**Your goal**
When the line containing "optB88-vdW run on" appears in the data below, begin copying there and stop only after the line containing "GGA-PBEsol run on MoNbN".

**Material shown**

DFT results

Crystal; Space group; System; Method; Average volume per atom [Å3/atom]; experiment
rhombohedral ordered In0.2Al0.8N; R-3m, rhombohedral; biaxially strained by +0.8% in the (0001) plane; PET-OMat-S+D3(BJ) (machine-learned potential); 9.2; -
cubic Hg3PbTe4; P-43m, cubic; -; SG4; 37.5; -
hexagonal AlCuTi; P63/mmc, hexagonal; -; vdW-DF3-opt1; 14.3; -
tetragonal TaTiSi; P4/nmm, tetragonal; -; DFT (r2SCAN); 16.5; -
triclinic LiY3La2S8; P1, triclinic; -; DFT (r2SCAN); 21.9; -
hexagonal AlAg3; P63/mmc, hexagonal; -; SevenNet-0 (machine-learned potential); 17.3; -
CdHg3SeTe3; R3m; -; DFT-LDA; 32.3; -
rhombohedral HgSrAsI; R-3m, rhombohedral; -; r2SCAN+D3(BJ); 32.6; -
orthorhombic ordered Ga0.25Al0.75P0.5As0.5; Pmm2, orthorhombic; at 6 GPa; hybrid DFT (HSE06); 20.3; -
SnSi5; I-4m2; -; PET-OMAD-S (machine-learned potential); 22.1; -
MoP; P-6m2; -; HSE12s; 14.0; volume 14.35 Å³/atom (diffraction)
MnPdCuGe2; I-4m2; -; N12; 14.9; -
monoclinic MoVSi3Ge; Cm, monoclinic; biaxially strained by +4.5% in the (100) plane; PET-MAD-S 1.6 (machine-learned potential); 14.3; -
α-Mg2C3; -; biaxially strained by -3.6% in the (001) plane; PET-OMat-S (machine-learned potential); 12.4; -
Hf2TaNb3N6; R32; -; DFT (PBEsol); 10.7; -
rhombohedral ordered In0.6Al0.4As0.6P0.4; R3m, rhombohedral; -; DFT (r2SCAN); 25.1; -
Within PBE+SOC, ZrMoN2 (space group P-3m1) (at 5 GPa) is found to have a calculated band gap of 0.00 eV. TaY2PO8 (space group No. 8) (at the lattice parameters of La2TaPO8) was studied in PBE, where its calculated band gap equals 2.64 eV. ZnCd2SeTe2 (space group No. 44) (+4.5% [010]/[001] shear strain) was studied in HSE06@PBE, where its calculated band gap equals 1.47 eV. Within PBE, L10 TiGa (space group P4/mmm) (+2.4% biaxial strain in the (001) plane) is found to have a calculated band gap of 0.00 eV.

DFT results

Calculations on triclinic zirconium vanadium molybdenum nitride ZrVMo₂N₄ in P-1 with PET-OMAD-S (machine-learned potential) (remark: doubtful: the cells may differ in a second way, such as a distortion that only some of them made, so their differences needn't come from the stated change) yield an E − E(P2/m order, 44% unlike pairs) of -15.66 meV atom⁻¹.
Within r2SCAN+rVV10, a-Ge14Sb22Se64 (remark: a learned potential made the glass) is found to have a cv (harmonic, 500 K) of 0.280 J/(g K) and a cv (harmonic, 600 K) of 0.282 J/(g K). Within r2SCAN+rVV10, amorphous Si88Al12 oxide (remark: a learned potential made the glass; the cells have voids) is found to have a cv (harmonic, 500 K) of 0.974 J/(g K) and a cv (harmonic, 600 K) of 1.04 J/(g K). Within r2SCAN+rVV10, amorphous 55Ta2O5·35.7TiO2·9.3BaO (remark: a learned potential made the glass) is found to have a cv (harmonic, 500 K) of 0.391 J/(g K) and a cv (harmonic, 600 K) of 0.406 J/(g K). Within r2SCAN+rVV10, amorphous Si46B30P24 oxide (remark: a learned potential made the glass) is found to have a cv (harmonic, 500 K) of 1.02 J/(g K) and a cv (harmonic, 600 K) of 1.09 J/(g K). Within r2SCAN+rVV10, amorphous N46Si46H8 at 2.984 g/cm³ (remark: a learned potential made the glass) is found to have a cv (harmonic, 100 K) of 0.172 J/(g K), a cv (harmonic, 150 K) of 0.328 J/(g K), a cv (harmonic, 200 K) of 0.474 J/(g K), a cv (harmonic, 250 K) of 0.602 J/(g K), a cv (harmonic, 300 K) of 0.710 J/(g K) and a cv (harmonic, 400 K) of 0.872 J/(g K). amorphous Ni55Mo45 was studied in r²SCAN (remark: a learned potential made the glass), where its cv (harmonic, 500 K) equals 0.322 J/(g K) and its cv (harmonic, 600 K) equals 0.325 J/(g K). a-Ge38Se62 was studied in r2SCAN+rVV10 (remark: a learned potential made the glass), where its cv (harmonic, 100 K) equals 0.221 J/(g K), its cv (harmonic, 150 K) equals 0.266 J/(g K), its cv (harmonic, 200 K) equals 0.289 J/(g K), its cv (harmonic, 250 K) equals 0.301 J/(g K), its cv (harmonic, 300 K) equals 0.308 J/(g K) and its cv (harmonic, 400 K) equals 0.315 J/(g K). amorphous Zr77Nb23 oxide was studied in r2SCAN+rVV10 (remark: a learned potential made the glass), where its cv (harmonic, 500 K) equals 0.552 J/(g K) and its cv (harmonic, 600 K) equals 0.571 J/(g K).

Simulation summary

Calculations on LiCuNp2O2Se2 [P-4m2, tetragonal] with r2SCAN meta-GGA yield a mean Bader charge (Li) of 0.87 e, a mean Bader charge (Cu) of 0.25 e, a mean Bader charge (Np) of 2.02 e, a mean Bader charge (O) of -1.34 e and a mean Bader charge (Se) of -1.24 e.
Experiment gives TcBr4 (Pbca) a volume of 28.38 Å³/atom (157 K, diffraction). Calculations on TcBr4 [Pbca] with r2SCAN+rVV10 yield a volume of 28.7 Å³ per atom.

Simulation summary

At the DFT-HSE06 level, SrPb<sub>7</sub>Ti<sub>8</sub>O<sub>24</sub> in Pm-3m, No. 221 shows a magnetic moment per atom of 0.00 μ_B/atom.

At the DFT-r2SCAN level, LaO(O<sub>2</sub>) in Cmcm, No. 63 (remark: the magnetic order is undecided) shows a magnetic moment per atom of 0.00 μ_B/atom.

At the r²SCAN0 level, RbSr23Zr4O32 in Cmmm (remark: the magnetic order is undecided) shows a magnetic moment per atom of 0.02 μ_B/atom.

At the DFT-r2SCAN level, LuAuAl in Pnma shows a magnetic moment per atom of 0.00 μ_B/atom.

When intermetallic CrRu2Co (P4/mmm) is calculated with PBEsol+DMFT, the highest long-lived on-site d-electron moment in the paramagnetic (PM) phase is 0.602 Bohr magnetons and the largest instantaneous d-shell moment m_inst is 2.193 Bohr magnetons.
When a boron atom occupying a gallium lattice site (site 1 of 2) in indium gallium aluminum nitride (In2Ga2Al3N7) (R3m) (1 in 6) is calculated with r²SCAN, the unit-cell parameter a is 3.204 Å, the c-axis lattice parameter is 55.65 Å, the average bond length at the dopant site (4 nearest neighbors) is 1.672 Å and the lattice volume change on a per-atom basis is -2.661 %.
We ran PET-OMat-S (machine-learned potential) on intermetallic Ti4Mo (I4/m) and found that its formation energy per atom is -0.04 eV/atom.
We ran GGA-PBEsol on a vanadium atom occupying a chromium lattice site in scheelite-type SrCrO4 (1 in 4) and found that its substitution energy is 0.19 eV.
We ran HSE12s on the (100) face of manganese silver sulfide (MnAg3S4) (I-42m) (14.0 Å film) and found that its computed energy band gap is 0.00 eV.
When a sulfur atom occupying a nitrogen lattice site (site 4 of 6) in AlB2N3 (Pm) (1 in 36) is calculated with GGA-PBEsol (remark: doubtful: the cell isn't fully relaxed), the substitution energy is 4.15 eV.
We ran GGA-PBEsol on intermetallic Mg2Ga (P31c) and found that its unit-cell parameter a is 7.753 Å and its c-axis lattice parameter is 6.791 Å.
When KNaTaNbO6 (Pmmm) is calculated with r²SCAN (remark: doubtful: the cell and its end members may not have kept one structure), the formation energy referenced to the P4/mmm phases of KNaNb2O6 and KNaTa2O6 is 0.281 meV per atom.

Simulation summary

AgMoAsO6 in P-31c, trigonal was studied in DFT-HSE06, where its computed smallest direct gap equals 1.27 eV, its computed band gap including spin-orbit coupling equals 0.99 eV and its computed direct gap E_g,dir with spin-orbit coupling included equals 1.23 eV.
Within DFT-r2SCAN, SrCuSbS3 in P21/m, monoclinic is found to have a hole effective mass along the b axis of 0.55 m_e.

| Crystal | Space group | Functional | Average distance from Al to its 2 nearest neighbors [angstrom] |
|---|---|---|---|
| AlGa₃N₂PSb | Imm2 | r²SCAN | 1.976 |
| Al4GaN3As2 | P1 | HSE | 1.933 |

Calculated properties

- Cs2ThCl6 [No. 225], (111) slab, 6.2 Å film: DFT (r2SCAN) E_surf 0.06 J m-2
- Pb7S2Se2Te3 [P-1], Sn substituting for Pb (next to 2 S and 4 Se), 1 in 14: DFT (r2SCAN) cell parameter a 4.418 Å, unit-cell parameter b 10.08 Å, lattice constant c 10.80 Å, average distance from the dopant site to its 6 nearest neighbors 3.094 Å, ΔV/V (per-atom volumes) 0.842 %
- Au4Sn2Bi3 [No. 12], (010) slab, 8.4 Å film: hybrid DFT (HSE06) density of states within about 0.2 eV of the Fermi energy 0.380 states/eV per atom
- Ba2AgGa4Ge3 [C222], Li substituting for Ga (site 1 of 3), 1 in 12: DFT (r2SCAN) cell parameter a 6.567 Å, unit-cell parameter b 6.586 Å, lattice constant c 10.54 Å, average distance from the dopant site to its 4 nearest neighbors 2.722 Å, ΔV/V (per-atom volumes) -0.766 %
- IrSn2 [Fm-3m], Na substituting for Ir, 1 in 8: DFT (PBEsol) density of states within about 0.4 eV of the Fermi energy 0.386 states/eV per atom
- YScAuAg [No. 216], (110) slab, 7.4 Å film: HISS (remark: doubtful: it includes the strain energy of another functional's geometry) E_surf 1.16 J m-2
- YAuSi [No. 62], (001) slab, 11.6 Å film: DFT (r2SCAN) electron work function 3.09 eV
- LaCuCoP2 [I-4m2], (100) surface, 7.9 Å film: BLYP density of states within about 0.2 eV of the Fermi energy 0.691 states/eV per atom
- Y3PtIn5 [No. 189], (10-10) slab, 12.8 Å film: hybrid DFT (HSE06) electron work function 3.69 eV
- InAl3AsSb3 [No. 6], neutral vacant In site (Va_{In}), 32-atom cell, from the pure elements: r²SCAN+D4 (remark: doubtful) formation enthalpy 2.53 eV
- ZrTa4C5 [No. 139], substitutional W on the Ta site (W_{Ta}) (site 2 of 2), 1 in 20: DFT (PBEsol) density of states within about 0.4 eV of the Fermi energy 0.302 states/eV per atom
- SrSbAsO6 [No. 149], (11-20) slab, 5.1 Å film: r²SCAN+rVV10 CBM depth below vacuum 3.29 eV
- Fe3Pt5 [No. 10], substitutional Ni on the Fe site (Ni_{Fe}) (next to 2 Fe and 10 Pt), 1 in 12: DFT (r2SCAN) density of states within about 0.4 eV of the Fermi energy 0.668 states/eV per atom, spin polarization near the Fermi level 6.88 %, net magnetic moment of the simulation cell (spin only) 1.87 μB, largest on-site spin moment 3.539 μB
- SrRuRhP2 [No. 119], (100) slab, 7.9 Å film: r²SCAN+SOC calculated band gap 0.00 eV
- ZrSn2S2Se4 [No. 8], nanosheet, 1 layer: rVV10 (remark: doubtful: the gap is so narrow that the bands may be inverted) direction-averaged hole mass mh (harmonic mean) 0.260 m_e
- TaSiP [No. 129], (100) slab, 5.1 Å film: DFT (r2SCAN) calculated band gap 0.00 eV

Formula	Symmetry	Case	Method	Remark	Result	measured
Co3Al3Si4	Im-3m	-	PBE	-	formation enthalpy -0.46 eV per atom	-
AsAlO3	R3m	under 3 GPa	GW (G0W0@PBE)	-	computed band-gap energy 5.41 eV	-
ordered SnS0.75Se1.25	Cm	-1% (100) biaxial strain	PBE+D3(BJ)	doubtful	average electron effective mass 0.33 m0	-
SnGe3Si2N8	Pm	-	PET-OMat-S (machine-learned potential)	-	formation enthalpy -0.30 eV per atom	-
GaAs	-	-	HSEsol	-	computed band-gap energy 0.90 eV	band gap 1.42 eV (cubic, direct)
SnTiC2	R-3m	-2.4% (0001) biaxial strain	PET-OMat-S (machine-learned potential)	-	strain-induced change in total energy 16.14 meV atom⁻¹; avg. in-plane stress (+ = tension) -9.341 GPa	-
ordered In0.5Ga1.5SbN3	P3m1	-	PET-OMAD-S (machine-learned potential)	without LO-TO splitting	highest-frequency Γ mode without LO–TO splitting 686 cm⁻¹	-
ordered Ge0.2Sn0.8S0.4Te0.6	I4mm	-	SevenNet-l3i5 (machine-learned potential)	-	volume per atom 29.1 Å³ per atom	-
HfNb2N3	P4/mmm	under 6 GPa	r²SCAN	-	volume per atom 10.8 Å³ per atom	-
Na4AuTl3	P-4m2	-	PBE+D3(BJ)	-	computed band-gap energy 0.00 eV	-
CdGePSb	R3m	-	r²SCAN	-	near-Fermi-level density of states (DOS, window half-width ≈ 0.2 eV) 0.498 states/eV per atom; avg. Fermi velocity vF 4.084 10⁵ m/s	-
B2NAs	P-6m2	on the lattice of B2NP	HSE06	-	computed band-gap energy 0.00 eV	-
Al2O3	R3m	+2.4% uniaxial strain along [0001], other dimensions held	rigid-ion Morse (force field)	-	strain-induced change in total energy 5.335 meV atom⁻¹; uniaxial stress (tension positive) 7.761 GPa	-
Ta6NbC7	R-3m	under 3 GPa	PBEsol	-	change in cell volume -0.860 %	-
Y2CrMnO6	P21/c	-	PBE+U	-	computed band gap on the k-point mesh, which may exceed the true gap (0 if below 0.1 eV) 1.18 eV	-
SnO	R-3m	with the lattice vectors of NiO	r²SCAN	-	computed band-gap energy 0.00 eV	unstrained SnO (P4/nmm): band gap 0.7 eV (indirect, optical absorption)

Simulation summary

optB88-vdW run on WTaS3Te (space group Cm) finished: formation energy = -0.90 eV/atom
GGA-PBEsol run on MoNbN (space group P3m1) finished: near-Fermi-level density of states (DOS, window half-width ≈ 0.4 eV) = 0.619 states/eV per atom
r²SCAN run on SnAu2Ba2As (space group P-6m2), V_Au[0] (next to 3 As), 24-atom cell finished: mean radial shift ⟨Δr⟩ of the defect's first neighbours (negative if inward) = 0.016 Å, max. displacement of host atoms = 0.106 Å
PET-OMat-S+D3(BJ) (machine-learned potential) run on chalcopyrite cadmium germanium diarsenide, N_As, 1 in 16 finished: substitutional energy = 0.67 eV
r2SCAN+D3(BJ) run on W2S3Te (space group P2/m), nanosheet, 2 layers finished: orientationally averaged effective hole mass (harmonic average) = 1.808 m_e
WC run on LaScCu2Ni2 (space group P-3m1) finished: near-Fermi-level density of states (DOS, window half-width ≈ 0.4 eV) = 0.671 states/eV per atom
HSE run on PtRaBr6 (space group R-3m) finished: calculated band-gap energy = 2.05 eV
HSE run on Hf6ZrTi2 (space group P6/mmm), (10-10) surface, 8.4 Å film finished: workfunction = 3.28 eV
PBE0 run on PbSe3 (space group Pnma), Sb_Se (2-fold site), 1 in 24 finished: calculated largest spacing between adjacent energy levels near the Fermi level = 0.917 eV, calculated energy gap between occupied and unoccupied states = 0.917 eV, net spin magnetic moment per cell = 1 μB, largest local magnetic moment (spin contribution) = 0.276 μB
GGA-PBEsol run on AuFrCl3 (space group I4/mmm), Zn_Au (4-fold site), 1 in 8 (remark: doubtful) finished: net spin magnetic moment per cell = 0.495 μB, largest local magnetic moment (spin contribution) = 0.079 μB
GGA-PBEsol run on AgBaAsTe3 (space group P21/m) finished: formation energy = -0.59 eV/atom
GGA-PBEsol run on Ti2Ge (space group I4/mcm) finished: formation energy = -0.63 eV/atom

Simulation summary

[r²SCAN] RuMgO4 (No. 88): net spin moment = 0.32 μB per atom
[r²SCAN] Zr2PdSi2 (Immm), +2% uniaxial strain along [010]: mean density of states in a window of roughly ±0.2 eV centred on EF = 0.563 states/eV per atom, energy relative to the unstrained structure = 4.318 meV per atom, applied uniaxial stress (σ > 0 for tension) = 4.052 GPa
[SevenNet-l3i5 (machine-learned potential)] Ni7Ta (No. 187): atomic volume = 11.5 A^3/atom
[optB88-vdW] Cu2CdSnS3Se (Cc): mean density of states in a window of roughly ±0.4 eV centred on EF = 0.341 states/eV per atom
[GGA-PBEsol] NiIrMnV (No. 47) (remark: doubtful): E_f = -0.33 eV/atom
[GGA-PBEsol] MnNb4 (No. 87): lowest Γ-point phonon frequency excluding acoustic modes (imaginary reported as negative) = 156.2 cm^-1
[LDA] Hf3TiSe8 (R-3m): atomic volume = 23.2 A^3/atom
[rev-vdW-DF2] Ga2Mg2S2Se3 (No. 164) (remark: without LO-TO splitting): maximum zone-center phonon frequency (no LO-TO splitting) = 428 cm^-1
[r²SCAN] SnHgLi2S2Te2 (No. 1): orientationally averaged effective hole mass (harmonic average) = 0.871 m₀, ΔE relative to the Fmm2 configuration = 38.44 meV per atom
[GGA-PBEsol] Cu2ZnSnS4 (Pmc21): ΔE relative to the Pmn21 configuration = 35.55 meV per atom
[r²SCAN] MnTlCsCl4Br2 (No. 119): atomic volume = 29.3 A^3/atom
[r²SCAN+rVV10] hexagonal strontium nickelate, external pressure of 3 GPa: electron effective mass m* = 1.28 m₀
[SOGGA11] NiCr5Te8 (No. 10): mean density of states in a window of roughly ±0.4 eV centred on EF = 0.534 states/eV per atom, spin polarization around the Fermi energy = 36.86 %, maximum spin magnetic moment on a single atom = 2.886 Bohr magnetons
[r²SCAN] karrooite (MgTi2O5) (Cmcm), +1.6% biaxial strain in the (010) plane, other dimensions held: energy relative to the unstrained structure = 6.725 meV per atom, ⟨σ∥⟩ (tension positive) = 6.182 GPa
[SevenNet-l3i5 (machine-learned potential)] YTeF (P4/nmm): E_f = -2.54 eV/atom
[vdW-DF2] Al4Pt2Mo (No. 166), lattice parameters set to CrPt2Al4 values: mean density of states in a window of roughly ±0.4 eV centred on EF = 0.634 states/eV per atom
[GGA-PBEsol] PdBa2Te (No. 166): lowest Γ-point phonon frequency excluding acoustic modes (imaginary reported as negative) = 60.79 cm^-1
[LDA] SnGe4Te5 (Cm), +2% uniaxial strain along [100]: calculated band-gap energy = 0.37 eV
[PET-OMat-S (machine-learned potential)] ZnCdTe2 (P-4m2), +1.5% uniaxial strain along [110]: atomic volume = 33.0 A^3/atom
[PET-OMat-S (machine-learned potential)] AlRu6Ti (No. 25): compression modulus = 220 GPa
[HSE06] Al2GaSb3 (No. 186): atomic volume = 29.2 A^3/atom
[GGA-PBEsol] Tl4Rh3 (No. 166): optical reflectance for 589 nm light = 50.64 %, 589 nm refractive index = 2.896, imaginary refractive index (589 nm) = 2.879, 193 nm refractive index = 1.191, imaginary refractive index (193 nm) = 1.974
[HISS] Ni2Mn (P-3m1) (remark: not the ground state): net spin moment = 1.73 μB per atom
[EAM (force field)] Cu2Ni8Fe (No. 12): lowest Γ-point phonon frequency excluding acoustic modes (imaginary reported as negative) = 130.6 cm^-1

First-principles data

Q: What does DFT (PBEsol) give for ScInAl2N4 (C2/m) ((100) in-plane biaxial strain of +0.8%)?
A: The E_strained − E_unstrained is 1.976 meV atom⁻¹ and the mean in-plane normal stress in the tension-positive convention is 4.101 GPa.

Q: What does PET-MAD-S 1.6 (machine-learned potential) give for Mg4LaY (F-43m) ((110) in-plane biaxial strain of -4.5%)?
A: The E_strained − E_unstrained is 28.19 meV atom⁻¹ and the mean in-plane normal stress in the tension-positive convention is -3.812 GPa.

Computed values

When triclinic ScZn2SbS3O3 (P1, triclinic) is calculated with LDA (remark: doubtful: it includes the strain energy of another functional's geometry), the mixing enthalpy with respect to R3 ScZn2SbO6 and R3 ScZn2SbS6 is 85.47 meV per atom.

| compound | symmetry | case | method | density of states within about 0.2 eV of the Fermi energy [states/eV per atom] |
|---|---|---|---|---|
| Y$_3$ZnGa$_2$(10$\bar{1}$0) surface | P$\bar{3}$m1 | 8.6 Å slab | HSE06 hybrid DFT | 0.486 |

First-principles data

According to rSCAN, SnMg6Sb [Amm2] has a calculated band gap of 0.0 eV.
At the GGA-PBE level, Li2TaNbO6 [R-3] (+2.4% biaxial strain in the (0001) plane) shows a calculated band gap of 2.8 eV.
According to HSE06 hybrid DFT, antifluorite SnK2Cl6 (+2.25% biaxial strain parallel to (001)) has a calculated band gap of 3.8 eV.
At the DFT-LDA level, Nb3Sn [Pm-3m] (+1.2% shear strain between [001] and [110]) shows a calculated band gap of 0.0 eV. Experiment gives unstrained Nb3Sn (A15, Pm-3n) a band gap of 0 eV (a metal, no gap).
At the GGA-PBE level, ordered Ba0.5Sr0.5HfO3 [Fm-3m] shows a calculated band gap of 3.7 eV.
According to PBE0@PBE, LuLaMgO4 [I4mm] has a calculated band gap of 5.4 eV.
At the GGA-PBE level, SnMo6S8 Chevrel phase (+1.6% biaxial strain parallel to (10-10)) shows a calculated band gap of 0.0 eV. Experimentally, unstrained SnMo6S8 (Chevrel phase, rhombohedral, R-3) has a band gap of 0 eV (a metal, no gap).
At the GGA-PBEsol level, PtInTl [F-43m] (on the lattice of PtInAl) shows a calculated band gap of 0.0 eV.
At the DFT-LDA level, VAlAs2I2 [Cm] (-3% [010] uniaxial strain) shows a calculated band gap of 0.0 eV.
According to HSE06@PBE, ferroelectric LiNbO3 [R3c] (+1.5% biaxial strain in the (0001) plane) has a calculated band gap of 5.4 eV. In the lab, unstrained LiNbO3 (trigonal, R3c) shows a band gap of 4.2 eV (single crystal).
At the GW (G0W0 from LDA) level, 1T-HfS2 (remark: doubtful: differences from other cells or methods may come from unequal k-meshes, smearings or other settings) shows a calculated band gap of 1.8 eV. As measured, HfS2 (P-3m1) has a band gap of 1.9 eV.
At the GGA-PBE level, SnZrSrBaO6 [Pmmm] shows a calculated band gap of 3.4 eV.
At the HSE06@PBE level, zinc-blende GaP shows a calculated band gap of 2.3 eV. As measured, it has a band gap of 2.26 eV (zinc blende, indirect).
According to r2SCAN+D3(BJ), Pd2Ru3Ge2Si3 [Cmmm] (external pressure of 4.5 GPa) has a calculated band gap of 0.0 eV.
At the PBE+D3(BJ) level, PtSnS4 [P2/m] shows a calculated band gap of 0.7 eV.
According to PBEsol+U, ZrGeO4 [P2/c] has a calculated band gap of 3.4 eV.
At the GGA-PBEsol level, InAl2AsSb2 [Cm] shows a calculated band gap of 0.5 eV.
According to HSE06@PBE, ordered Ge0.5Si0.5O2 [Cmmm] has a calculated band gap of 4.6 eV.
According to HSEsol, GaCuI4 [I-4] has a calculated band gap of 2.8 eV.
According to GGA-PBEsol, ordered Sn0.25Si0.75O2 [P1] (keeping the Si3GeO8 lattice) has a calculated band gap of 3.7 eV.
According to LAK, NbLaO4 [P-4m2] has a calculated band gap of 1.9 eV. Measurements on NbLaO4 (C2/c) find an optical gap of 4.35 eV (from a fit that allows for excitons, at an unstated temperature, by diffuse reflectance, on a powder).
At the GGA-PBEsol level, ordered CuIn0.5Al0.5O2 [P2/m] (+1.5% [010] uniaxial strain) shows a calculated band gap of 1.1 eV.
At the r2SCAN meta-GGA level, delafossite RhCuO2 shows a calculated band gap of 1.0 eV. Measurements on it find an optical gap of 1.9 eV (roughly, at an unstated temperature, by diffuse reflectance, on a powder).
According to HSE06 hybrid DFT, marcasite-type FeSe2 [Pnnm] (+1.2% [010] uniaxial strain) (remark: doubtful: the k-points may have missed a band edge, or a crossing of bands) has a calculated band gap of 1.6 eV. Experimentally, unstrained FeSe2 (Pnnm) has a band gap of 0.9 eV.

**Task solution**
optB88-vdW run on WTaS3Te (space group Cm) finished: formation energy = -0.90 eV/atom
GGA-PBEsol run on MoNbN (space group P3m1) finished: near-Fermi-level density of states (DOS, window half-width ≈ 0.4 eV) = 0.619 states/eV per atom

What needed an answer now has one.